**EXERCISE INSTRUCTIONS**
Your task is to repeat the entries exactly from their first line through the line with "0.292 angstrom & - \\", and to stop there.

**INFORMATION SHOWN**
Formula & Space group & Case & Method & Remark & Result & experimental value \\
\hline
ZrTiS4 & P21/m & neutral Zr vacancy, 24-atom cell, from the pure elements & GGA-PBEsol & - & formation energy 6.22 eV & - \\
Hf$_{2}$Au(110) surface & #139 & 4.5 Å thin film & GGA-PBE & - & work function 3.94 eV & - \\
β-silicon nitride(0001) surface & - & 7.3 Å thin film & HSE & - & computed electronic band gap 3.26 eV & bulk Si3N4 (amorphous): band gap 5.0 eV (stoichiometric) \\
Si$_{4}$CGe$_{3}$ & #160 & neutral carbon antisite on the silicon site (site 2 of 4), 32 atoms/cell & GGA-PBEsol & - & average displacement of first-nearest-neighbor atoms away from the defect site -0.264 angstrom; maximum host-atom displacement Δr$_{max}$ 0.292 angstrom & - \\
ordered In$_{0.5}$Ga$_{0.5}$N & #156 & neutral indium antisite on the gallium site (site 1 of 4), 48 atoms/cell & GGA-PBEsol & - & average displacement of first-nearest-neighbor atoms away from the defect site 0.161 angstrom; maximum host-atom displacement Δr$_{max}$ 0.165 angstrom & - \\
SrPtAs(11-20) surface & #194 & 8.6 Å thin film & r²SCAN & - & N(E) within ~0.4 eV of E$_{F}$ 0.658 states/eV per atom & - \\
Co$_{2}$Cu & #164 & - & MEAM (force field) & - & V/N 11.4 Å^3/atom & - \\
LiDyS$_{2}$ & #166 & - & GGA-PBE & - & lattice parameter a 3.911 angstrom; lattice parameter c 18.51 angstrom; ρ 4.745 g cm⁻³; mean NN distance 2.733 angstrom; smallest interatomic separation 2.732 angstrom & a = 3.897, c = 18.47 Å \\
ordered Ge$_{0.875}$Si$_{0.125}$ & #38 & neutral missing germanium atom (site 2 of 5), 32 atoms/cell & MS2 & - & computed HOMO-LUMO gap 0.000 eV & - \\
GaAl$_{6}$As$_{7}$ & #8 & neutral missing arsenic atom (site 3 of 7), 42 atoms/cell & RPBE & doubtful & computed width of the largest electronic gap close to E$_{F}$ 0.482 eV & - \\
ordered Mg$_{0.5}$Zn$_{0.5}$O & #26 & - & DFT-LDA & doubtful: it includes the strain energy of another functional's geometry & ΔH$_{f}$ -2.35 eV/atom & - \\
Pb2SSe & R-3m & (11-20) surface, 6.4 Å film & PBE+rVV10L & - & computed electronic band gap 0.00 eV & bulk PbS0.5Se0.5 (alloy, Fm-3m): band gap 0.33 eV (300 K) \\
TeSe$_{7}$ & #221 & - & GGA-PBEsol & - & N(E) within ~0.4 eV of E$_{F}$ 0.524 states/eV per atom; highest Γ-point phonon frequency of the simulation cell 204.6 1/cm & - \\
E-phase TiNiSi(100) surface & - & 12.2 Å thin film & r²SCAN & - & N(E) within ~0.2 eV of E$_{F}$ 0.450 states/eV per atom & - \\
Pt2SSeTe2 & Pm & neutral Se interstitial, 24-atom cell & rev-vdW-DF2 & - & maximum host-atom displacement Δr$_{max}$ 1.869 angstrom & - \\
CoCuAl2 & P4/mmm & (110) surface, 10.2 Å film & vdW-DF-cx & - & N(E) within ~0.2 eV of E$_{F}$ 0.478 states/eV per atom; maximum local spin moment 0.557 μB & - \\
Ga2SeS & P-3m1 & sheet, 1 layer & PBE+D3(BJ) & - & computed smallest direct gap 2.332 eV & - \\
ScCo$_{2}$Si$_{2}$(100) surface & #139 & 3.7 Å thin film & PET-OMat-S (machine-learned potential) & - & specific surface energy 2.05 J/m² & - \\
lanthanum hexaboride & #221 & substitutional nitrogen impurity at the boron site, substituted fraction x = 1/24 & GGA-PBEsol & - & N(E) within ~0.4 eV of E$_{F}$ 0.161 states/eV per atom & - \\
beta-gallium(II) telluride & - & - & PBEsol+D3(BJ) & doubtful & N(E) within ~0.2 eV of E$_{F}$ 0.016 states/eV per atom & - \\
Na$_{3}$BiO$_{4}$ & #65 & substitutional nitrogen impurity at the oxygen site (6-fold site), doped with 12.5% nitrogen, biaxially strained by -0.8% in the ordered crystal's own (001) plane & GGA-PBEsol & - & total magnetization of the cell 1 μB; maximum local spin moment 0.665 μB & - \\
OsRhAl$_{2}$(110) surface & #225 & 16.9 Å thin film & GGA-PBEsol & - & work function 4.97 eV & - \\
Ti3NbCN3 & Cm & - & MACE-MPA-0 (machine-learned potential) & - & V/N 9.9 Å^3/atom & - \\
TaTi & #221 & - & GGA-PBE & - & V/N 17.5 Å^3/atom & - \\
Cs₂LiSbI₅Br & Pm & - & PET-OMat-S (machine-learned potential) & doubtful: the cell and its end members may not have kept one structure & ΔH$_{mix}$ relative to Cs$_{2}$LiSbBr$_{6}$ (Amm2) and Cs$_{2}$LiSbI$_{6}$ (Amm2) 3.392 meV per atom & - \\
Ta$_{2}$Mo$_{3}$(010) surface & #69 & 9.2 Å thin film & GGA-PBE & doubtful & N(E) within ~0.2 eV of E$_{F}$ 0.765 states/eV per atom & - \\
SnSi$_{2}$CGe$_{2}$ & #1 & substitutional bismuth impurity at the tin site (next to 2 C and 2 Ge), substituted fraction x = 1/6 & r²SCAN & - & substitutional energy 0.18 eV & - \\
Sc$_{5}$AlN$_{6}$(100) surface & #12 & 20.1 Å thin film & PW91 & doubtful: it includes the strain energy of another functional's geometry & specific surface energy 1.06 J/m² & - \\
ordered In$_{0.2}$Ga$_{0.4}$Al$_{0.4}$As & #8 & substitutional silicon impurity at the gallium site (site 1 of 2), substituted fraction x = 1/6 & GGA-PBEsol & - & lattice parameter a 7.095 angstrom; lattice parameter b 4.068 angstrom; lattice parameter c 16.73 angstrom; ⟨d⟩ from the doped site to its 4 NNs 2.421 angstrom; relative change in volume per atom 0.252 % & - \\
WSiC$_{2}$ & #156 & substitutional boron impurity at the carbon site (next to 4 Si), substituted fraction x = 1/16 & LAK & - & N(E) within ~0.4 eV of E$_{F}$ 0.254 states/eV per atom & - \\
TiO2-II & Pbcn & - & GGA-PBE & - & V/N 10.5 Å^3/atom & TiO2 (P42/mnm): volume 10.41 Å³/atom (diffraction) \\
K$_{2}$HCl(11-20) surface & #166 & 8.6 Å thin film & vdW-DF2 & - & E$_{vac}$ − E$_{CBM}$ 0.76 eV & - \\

**EXERCISE RESPONSE**
Formula & Space group & Case & Method & Remark & Result & experimental value \\
\hline
ZrTiS4 & P21/m & neutral Zr vacancy, 24-atom cell, from the pure elements & GGA-PBEsol & - & formation energy 6.22 eV & - \\
Hf$_{2}$Au(110) surface & #139 & 4.5 Å thin film & GGA-PBE & - & work function 3.94 eV & - \\
β-silicon nitride(0001) surface & - & 7.3 Å thin film & HSE & - & computed electronic band gap 3.26 eV & bulk Si3N4 (amorphous): band gap 5.0 eV (stoichiometric) \\
Si$_{4}$CGe$_{3}$ & #160 & neutral carbon antisite on the silicon site (site 2 of 4), 32 atoms/cell & GGA-PBEsol & - & average displacement of first-nearest-neighbor atoms away from the defect site -0.264 angstrom; maximum host-atom displacement Δr$_{max}$ 0.292 angstrom & - \\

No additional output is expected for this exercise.